Re: [PATCH 2/2] mm: thp: fix transparent_hugepage/defrag = madvise || always

Michal Hocko <mhocko@xxxxxxxx> · Wed, 22 Aug 2018 13:07:37 +0200

On Wed 22-08-18 11:02:14, Michal Hocko wrote:
> On Tue 21-08-18 17:40:49, Andrea Arcangeli wrote:
> > On Tue, Aug 21, 2018 at 01:50:57PM +0200, Michal Hocko wrote:
> [...]
> > > I really detest a new gfp flag for one time semantic that is muddy as
> > > hell.
> > 
> > Well there's no way to fix this other than to prevent reclaim to run,
> > if you still want to give a chance to page faults to obtain THP under
> > MADV_HUGEPAGE in the page fault without waiting minutes or hours for
> > khugpaged to catch up with it.
> 
> I do not get that part. Why should caller even care about reclaim vs.
> compaction. How can you even make an educated guess what makes more
> sense? This should be fully controlled by the allocator path. The caller
> should only care about how hard to try. It's been some time since I've
> looked but we used to have a gfp flags to tell that for THP allocations
> as well.

In other words, why do we even try to swap out when allocating costly
high order page for requests which do not insist to try really hard?

I mean why don't we do something like this?
---

diff --git a/mm/vmscan.c b/mm/vmscan.c
index 03822f86f288..41005d3d4c2d 100644
--- a/mm/vmscan.c
+++ b/mm/vmscan.c
@@ -3071,6 +3071,14 @@ unsigned long try_to_free_pages(struct zonelist *zonelist, int order,
 	if (throttle_direct_reclaim(sc.gfp_mask, zonelist, nodemask))
 		return 1;
 
+	/*
+	 * If we are allocating a costly order and do not insist on trying really
+	 * hard then we should keep the reclaim impact at minimum.

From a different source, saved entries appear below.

crystal	functional	remark	hole barrier from the first layer into the second [eV]
β-Bi2O3–β-(AlxGa1−x)2O3 (x = 0.25) heterointerface, coherently strained to (−201)-oriented β-Al1.25In0.25Ga0.5O3	an ML model of a dielectric-dependent hybrid+SOC	this method failed a lab check	1.30
β-Al0.25In0.5Ga1.25O3–β-(InxGa1−x)2O3 (x = 0.125) heterointerface, coherently strained to (001)-oriented β-Al1.5In0.5O3	an ML model of a dielectric-dependent hybrid+SOC	this method failed a lab check	0.17
β-In0.25Ga1.75O3/β-In0.5Ga1.5O3 on β-AlGaO3(010)	an ML model of a dielectric-dependent hybrid+SOC	this method failed a lab check	-0.08
β-AlInxGa1−xO3 (x = 0.5)–β-(AlxGa1−x)2O3 (x = 0.75) heterointerface, coherently strained to (010)-oriented β-Ga2O3	an ML model of a dielectric-dependent hybrid+SOC	this method failed a lab check	0.08
BaTiO3–LaScO3 heterointerface, coherently strained to (001)-oriented Ba0.5Ca0.5TiO3	an ML model of a dielectric-dependent hybrid+SOC	this method failed a lab check	0.19
SrHfO3–LaAlxSc1−xO3 (x = 0.25) heterointerface, coherently strained to (001)-oriented LaGa0.5Y0.5O3	an ML model of a dielectric-dependent hybrid+SOC	this method failed a lab check	-0.53
LaScO3–SrHfO3 heterointerface, coherently strained to (001)-oriented YInO3	an ML model of a dielectric-dependent hybrid+SOC	this method failed a lab check	0.52
β-Al0.25In0.5Ga1.25O3–β-Al0.75In0.5Ga0.75O3 heterointerface, coherently strained to (−201)-oriented β-In0.25Ga1.75O3	an ML model of a dielectric-dependent hybrid+SOC	this method failed a lab check	0.08
LaAlxSc1−xO3 (x = 0.75)–LaAlxIn1−xO3 (x = 0.75) heterointerface, coherently strained to (001)-oriented LSAT	an ML model of a dielectric-dependent hybrid+SOC	this method failed a lab check	0.07
KTaO3–BiAlO3 heterointerface, coherently strained to (001)-oriented BaTiO3	an ML model of a dielectric-dependent hybrid+SOC	this method failed a lab check	-0.63
β-(AlxGa1−x)2O3 (x = 0.375)–β-(AlxGa1−x)2O3 (x = 0.75) heterointerface, coherently strained to (−201)-oriented β-In0.25Ga1.75O3	an ML model of a dielectric-dependent hybrid+SOC	this method failed a lab check	0.25
AgNbO3–KTaO3 heterointerface, coherently strained to (001)-oriented Y0.5Bi0.5Al0.25Sc0.75O3	an ML model of a dielectric-dependent hybrid+SOC	this method failed a lab check	0.96
Ba0.5Pb0.5Ti0.75Ge0.25O3–LaAlO3 heterointerface, coherently strained to (001)-oriented AgSbO3	an ML model of a dielectric-dependent hybrid+SOC	this method failed a lab check	0.84
β-Al1.5In0.25Ga0.25O3–β-Al0.75In0.5Ga0.75O3 heterointerface, coherently strained to (010)-oriented β-Al0.25In0.25Ga1.5O3	an ML model of a dielectric-dependent hybrid+SOC	this method failed a lab check	-0.21
BaSnxGe1−xO3 (x = 0.5)–Ba0.5Sr0.5Zr0.75Sn0.25O3 heterointerface, coherently strained to (001)-oriented SrZr0.75Sn0.25O3	an ML model of a dielectric-dependent hybrid+SOC	this method failed a lab check	0.40
β-(AlxGa1−x)2O3 (x = 0.375)–β-AlInxGa1−xO3 (x = 0.5) heterointerface, coherently strained to (010)-oriented β-Al0.25Ga1.75O3	an ML model of a dielectric-dependent hybrid+SOC	this method failed a lab check	0.05
PbTiO3/KNbO3 on NaSbO3(001)	an ML model of a dielectric-dependent hybrid+SOC	this method failed a lab check	1.31
Sr0.5Pb0.5Ti0.75Ge0.25O3/La0.5Bi0.5Al0.25Sc0.75O3 on SrTiO3(001)	an ML model of a dielectric-dependent hybrid+SOC	this method failed a lab check	0.13
β-Al1.5In0.5O3/β-Ga2O3 on β-In0.25Ga1.75O3(001)	an ML model of a dielectric-dependent hybrid+SOC	this method failed a lab check	-0.32
SrHfO3–BiAlxY1−xO3 (x = 0.5) heterointerface, coherently strained to (001)-oriented SrTiO3	an ML model of a dielectric-dependent hybrid+SOC	this method failed a lab check	-0.95
CaxPb1−xHfO3 (x = 0.5)–PbTiO3 heterointerface, coherently strained to (001)-oriented PbSnO3	an ML model of a dielectric-dependent hybrid+SOC	this method failed a lab check	-0.10
PbZr0.75Ge0.25O3/BaSn0.5Ge0.5O3 on LaScO3(001)	an ML model of a dielectric-dependent hybrid+SOC	this method failed a lab check	0.93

So only
+	 * focus on easily reclaimable memory.
+	 */
+	if (order > PAGE_ALLOC_COSTLY_ORDER && !(gfp_mask & __GFP_RETRY_MAYFAIL))
+		sc.may_swap = sc.may_unmap = 0;
+
 	trace_mm_vmscan_direct_reclaim_begin(order,
 				sc.may_writepage,
 				sc.gfp_mask,
-- 
Michal Hocko
SUSE Labs